I bet you can guess that this is not a fun or productive way to practice. It's painfully obvious how backwards that kind of attitude is when you break it down. When my fieldwork is most successful and enjoyable it goes more like this:
  • throw a good shot -> smile (I actually smile), think about how great making progress is
  • throw a bad shot -> ignore it, think about the good throws I have made and will make again
When I talk myself in to approaching practice and play this way I enjoy it more and perform better. Making positive reinforcement and a good attitude a habit will lower your scores and make your practice both fun and productive. You might be tempted to think this is too simple, or that something trivial like being pleased with yourself (smile!) won't make a difference. Try it.


Seriously. For a whole week respond to every single throw like I outline above. Embrace the good; ignore the bad. I guarantee that you will see a difference. I'd love to hear back from anyone who tries this (and I hope that you do). It's more difficult than it sounds, and takes practice.

For a much better written and comprehensive look at golf psychology I would highly recommend Dr. Bob Rotella's Golf Is Not a Game of Perfect. Most (all?) of the ideas I've mentioned here are what I have pulled from other sources and attempted to apply to disc golf.

Later this week I'll post part 3 of this series where I'm going to focus on effectively taking form changes and improvements to your competitive rounds. Let me know if you found any of this helpful. Thanks for reading!


  1. Exactly! These days I just don't get near as worked up over the bad shots and it's quite rare to get rattled by one. I do get worked up over the good shots and celebrate them...which grew alongside celebrating the good shots of the newbies I throw with. Learned that in management training--catch people doing good things and reinforce it.

    1. Reinforcement is so important to lots of parts of our lives. I never thought of it from a management aspect (I'm not management), but that makes perfect sense. I like how you said that: "catch people doing good things and reinforce it." That word catch implies immediate timing, and timing is key to reinforcement. That's why I like to smile when I throw well, because it is easy and IMMEDIATE reinforcement that tells my brain that I like what just happened.
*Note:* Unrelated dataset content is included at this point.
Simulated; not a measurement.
{"molecule": "BCl(AsH3)", "what": "The cross section and rate for the ionisation of (arsine)chloroboron by electrons, with its polarisability, in the gas", "formula": "H3AsBCl", "ligands": {"AsH3": "arsine"}, "about": "Each species is calculated as one molecule in vacuum, in its lowest form found. Molecules are chosen to fill series, and some have never been made.", "note": "BCl(AsH3) has its AsH3 only loosely held, 3.1 Å from B at the nearest, with no true bond.", "series": ["The ions of MCl(AsH3), in the gas", "The ions of B(AsH3)X, in the gas", "The ions of BClL (L neutral), in the gas", "The ions of BClₙ(AsH3), in the gas"], "method": {"structure": "The lowest form found of the neutral, a singlet, from starts that the learned potential OrbMol-v2 proposed. It was relaxed in ωB97X-D3(BJ), in PySCF.", "cross_section": "The binary-encounter-Bethe (BEB) model of Kim and Rudd (Phys. Rev. A 50, 3954), a formula with no fitted constant, on the binding and kinetic energies of Hartree–Fock orbitals from PySCF 2.15.1. Those are in def2-TZVP. The highest level is moved to ωB97M-V's vertical ionisation energy, and the others keep Hartree–Fock's, which are often too deep. The rates depend strongly on those levels, so they're rougher than the peak. It's the total over all the ions that a collision gives, but leaves out excitation followed by autoionisation. Atoms beyond Ne have that basis uncontracted, and SBKJC core potentials, after Huo and Kim (Chem. Phys. Lett. 319, 576). Ionisation from those cores is left out.", "dipole_and_polarisability": "ωB97M-V without its VV10 term, in PySCF, with all electrons in x2c-TZVPPall and diffuse functions. The polarisability is the electronic part alone, from the dipole in small static fields."}, "checks_against_measurements": ["On 21 measured peak cross sections of main-group molecules (organics, etchants and a few radicals), BEB is off by a mean of 1.41 Å² (15.7%), which passes the limit of 20% that was set beforehand, as do its trends. It had no case like this one, so this counts as unchecked.", "The rates, and the cross sections away from the peak, aren't checked.", "On 16 measured polarisabilities (of hydrides, halides, three metallocenes and OsO4), ωB97M-V is off by a mean of 0.31 Å³ (3.6%), which passes the limit of 6% that was set beforehand, as do its trends. It had no case like this one, so this counts as unchecked."], "vertical_ionisation_energy_eV": {"ωB97M-V": 9.21, "PBE0-D3(BJ)": 8.91, "r²SCAN-D4": 8.75, "B2GP-PLYP-D3(BJ)": 9.08, "CCSD(T)": 9.35}, "Hartree–Fock_orbitals_[binding_eV,kinetic_eV,electrons]": [[9.6, 20.3, 2, "moved to the ionisation energy"], [10.9, 18.0, 2], [13.5, 14.9, 4], [14.2, 22.2, 4], [18.1, 26.9, 2], [22.9, 9.7, 2], [31.4, 15.9, 2], [209.9, 297.3, 2]], "BEB_cross_section_Å²": {"10 eV": 0.164, "12 eV": 0.739, "15 eV": 2.08, "20 eV": 4.74, "30 eV": 8.05, "50 eV": 10.2, "70 eV": 10.4, "100 eV": 9.7, "200 eV": 7.24, "500 eV": 4.05, "1000 eV": 2.41}, "its_peak": {"eV": 62, "Å²": 10.4}, "BEB_rate_coefficient_for_Maxwellian_electrons_m³_per_s": {"kT = 2 eV": {"value": 3.8e-16, "with_the_methods'_highest_and_lowest_ionisation_energies": [3.6e-16, 4.7e-16]}, "kT = 3 eV": {"value": 2.9e-15, "with_the_methods'_highest_and_lowest_ionisation_energies": [2.8e-15, 3.3e-15]}, "kT = 5 eV": {"value": 1.7e-14, "with_the_methods'_highest_and_lowest_ionisation_energies": [1.7e-14, 1.9e-14]}, "kT = 10 eV": {"value": 8.2e-14, "with_the_methods'_highest_and_lowest_ionisation_energies": [8.1e-14, 8.6e-14]}}, "in_ωB97M-V": {"dipole_moment_D": 1.2, "mean_polarisability_Å³": 10.9}, "atoms_in_ωB97X-D3(BJ)_Å": "B 0.000 0.000 0.000; Cl -0.053 1.640 -0.502; As 2.554 -0.569 1.637; H 1.689 -1.330 2.617; H 3.831 -0.809 2.428; H 2.765 -1.771 0.745", "run_times": ["ωB97X-D3(BJ) relaxations of a neutral species, with its vibrations, and its single points in four functionals and with spin–orbit coupling, and its ions at that structure, its Hartree–Fock orbitals and its dipole in small fields, in PySCF (6 atoms): 293 s on 4 vCPUs (AMD EPYC)."]}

  2. Man, having a good attitude takes practice. I only got about a dozen throws in while walking my dogs yesterday (it was 10 degrees and breezy...), and not a single one replicated the feeling of a strong hit that I caught on to this past week. I have a really hard time not letting those bad throws get to me. The crazy part is that I should have NO expectations when I'm getting in a dozen random throws, without warming up, on one of the coldest days of the year. It's completely unreasonable to think I'll be able to find and replicate a new swing feeling! I gotta get my head screwed on straight.